Signal Processing and Dynamical Systems on Weighted Lattices
Petros Maragos, Professor, National Technical University of Athens, Greece

Abstract: In this talk we will present a new unifying theoretical framework of nonlinear signal processing operators and dynamical systems that obey a superposition of a weighted max-min type and evolve on nonlinear spaces which we call complete weighted lattices. Special cases of such systems have found applications in morphological image analysis and vision scale-spaces, in control of discrete-event dynamical systems with minimax algebra, in speech recognition as weighted finite-state transducers, and in belief propagation on graphical models. Our theoretical approach establishes their representation in state and input-output spaces using monotone lattice operators, finds analytically their state and output responses using nonlinear convolutions of a weighted max-min type, studies their stability, and provides optimal solutions to solving max-min matrix equations. The talk will emphasize the main concepts and theoretical results in this broad field using weighted lattice algebra and will outline some application areas.
More information, related papers and current results can be found in http://cvsp.cs.ntua.gr .

Adaptive Sinusoidal Models and their applications in speech processing
Yannis Stylianou, Professor, University of Crete

Abstract:  Standard sinusoidal models have been shown to be successful in many applications in audio and speech processing. In this talk the passage from the standard non-adaptive and stationary sinusoidal models to the adaptive and non-stationary sinusoidal models will be presented in the context of speech analysis. Novel algorithms for the adaptive speech analysis will be presented and how they are related to the well known sinusoidal representation as well as to non-linear frequency estimators like the Newton-Gauss algorithm. Specific applications of the adaptive sinusoidal models in voice quality assessment will be presented as well their potential for well known speech technologies such as Automatic Speech Recognition, Text to Speech, will be discussed.

Human action recognition: Methods based on Gaussian Mixture Models and Conditional Random Fields
Christophoros Nikou, Associate Professor, University of Ioannina, Greece

Abstract: Human action and activity recognition play an important role in many applications such as video surveillance and human-computer interaction. At first, a brief introduction to the state of the art and an action recognition method relying on Gaussian mixtures of visual cues and a non-metric similarity function will be presented. Then, we will focus on modeling the behavior of a subject with a conditional random field (CRF) whose unary terms employ spatio-temporal features and the pairwise terms are based on kinematic features. This model is then extended, with the insertion of a hidden layer, to a hidden conditional random field (HCRF) and it is applied to multimodal (visual and audio) features. Moreover, as human movements are highly correlated with sound emissions, canonical correlation analysis is applied to estimate the temporal synchronization offset between the audio and video streams prior to fusion. Experiments performed on two human behavior recognition data sets including political speeches and human interactions from TV shows underpin the advantages of the proposed method compared with several baseline approaches.

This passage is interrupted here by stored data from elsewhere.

Estimates, from a fitted model

For each compound: ML-estimated bandgap [electron-volts]; ML-estimated formation energy [eV/atom]; ML-estimated volume per atom [Å³/atom]
Fe2Se3: 0.76, -0.35, 18.20
Sr5Zn3Ge3S14: 3.1, -1.42, 23.3
Ir0.67S1.9Te0.1: 1.4, -0.45, 17.45
CuGa0.26In0.74Te2: 1.1, -0.34, 28.8
Ce0.05Pr0.95VO4: 3.3, -3.15, 14.70
Ca2V2S3O15: 2.5, -2.26, 12.27
Bi2Te0.61Se2.39: 0.27, -0.27, 29.7
Sm3WO6Cl2.88Br0.12 (P6_3/m): 3.6, -3.11, 15.03
MoS0.47Se1.53: 1.7, -0.83, 19.52
TlSbSeS: 1.3, -0.33, 27.4
BaDy1.6Ho0.4PdO5: 2.3, -3.03, 13.97
lanthanum yttrium sulfide: 2.3, -2.42, 23.9
lutetium sesquitelluride: 1.2, -1.47, 32.6
Mg0.04Zn0.96S: 3.7, -1.08, 19.89
GaAu3O6: 2.0, -0.56, 12.50
Ga2CdH8: 5.3, 0.10, 14.12
Sr2CoTe0.9Ti0.1O6: 3.1, -2.34, 12.46
RuGe1.25Si0.75: 0.54, -0.38, 14.83
Mg3AsSe7 (Imm2): 1.7, -0.78, 24.6
Ba3CaS4: 3.7, -2.39, 30.1
TbEr2P2O7 (P2_1/c): 5.5, -3.47, 12.91
Sr0.1Ba0.9HgGeSe4: 2.4, -0.93, 29.3
Y2Sn3Sb4Cl6O24: 3.8, -1.59, 16.79
BaAgPrTe3: 1.5, -1.43, 32.9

Neural-network predictions for known or invented materials (not first-principles results)

formula, space group, theory, electron work function [eV]
VHfGe3(0001) slab, P63/mmc, ML-r²SCAN, 4.20
Rh7Ir3(20-1) slab, C2/m, ML-r²SCAN, 4.96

Novel Techniques to Advance the Frontiers of Old Greek Document Recognition
Basilis Gatos, Research Director, National Center for Scientific Research “Demokritos”, Greece

Abstract: After many years of scholar study, old Greek machine-printed and handwritten collections continue to be an important source of novel information for scholars, concerning both the history of earlier times as well as the development of cultural documentation over the centuries. Although the accurate recognition of Latin machine-printed text is now considered largely a solved problem, recognition of old Greek documents is still the subject of active research. In this presentation, we will focus on our recent achievements for the recognition of Early Christian Greek manuscripts and old Greek polytonic (multi accent) machine-printed documents.  All these documents originate from St. Catherine’s Mount Sinai Monastery as well as from several Greek archives and libraries and contain a vast amount of valuable information. A robust indexing of these documents is essential for quick and efficient content exploitation of the valuable historical collections. The continuity in writing for characters of the same or consecutive words as well as the unique characteristics of the lower case script in Early Greek manuscripts guided us to develop a segmentation-free recognition technique as a fundamental assistance to old Greek handwritten manuscript OCR. Recognition of machine-printed document images having Greek polytonic characters is also a challenging task due the large number of existing character classes (more than 270). To this end, we have focused our research efforts towards an OCR engine for Greek polytonic documents that combines suitable pre-processing, segmentation, feature extraction and classification modules in order to support and facilitate current and future efforts in old Greek document digitization and processing.

Sparsity-aware adaptive parameter estimation: a Bayesian perspective
Athanasios Rontogiannis, Senior Researcher, National Observatory of Athens, Greece

Abstract: Adaptive estimation of time-varying signals and systems is a research field that has attracted significant attention in the statistical signal processing literature and has had a great impact in a plethora of applications. A large number of adaptive estimation techniques have been developed and analyzed during the past decades, which have the ability to process streaming data and provide real-time estimates of the parameters of interest in an online fashion. Recently, the interest in the area has been revived, thanks to the advancements in the compressive sensing (CS) field, which provide the means to exploit parameter sparsity in a time-varying environment.  By leveraging parameter sparsity, which naturally appears in most signals and systems, significant improvements in convergence rate and estimation performance of adaptive techniques can be achieved.
Unlike most state-of-the-art sparsity-aware adaptive estimation techniques, which are deterministic, in this presentation, we will provide an alternative approach stemming from a Bayesian perspective. In this context, both conventional and structured (group-) sparsity schemes will be explored.  In all these schemes, appropriate hierarchical Bayesian models are first defined where sparsity is imposed by assigning heavy-tailed sparsity-promoting priors to the parameters of interest. Then, an approximate Bayesian inference method, termed variational Bayes, is applied to obtain estimates of all parameters involved in the models. The resulting fully automated variational Bayes schemes will be first presented in a batch iterative form. Then, it will be shown that by properly exploiting the structure of the batch estimation task, new sparse online Bayesian algorithms can be derived. The most important feature of the proposed algorithms is that they completely eliminate the need for computationally costly parameter fine-tuning, a necessary ingredient of sparse adaptive deterministic algorithms. We will present extensive simulation results on adaptive channel estimation, which demonstrate the effectiveness of the new sparse adaptive variational Bayes algorithms against state-of-the-art deterministic techniques.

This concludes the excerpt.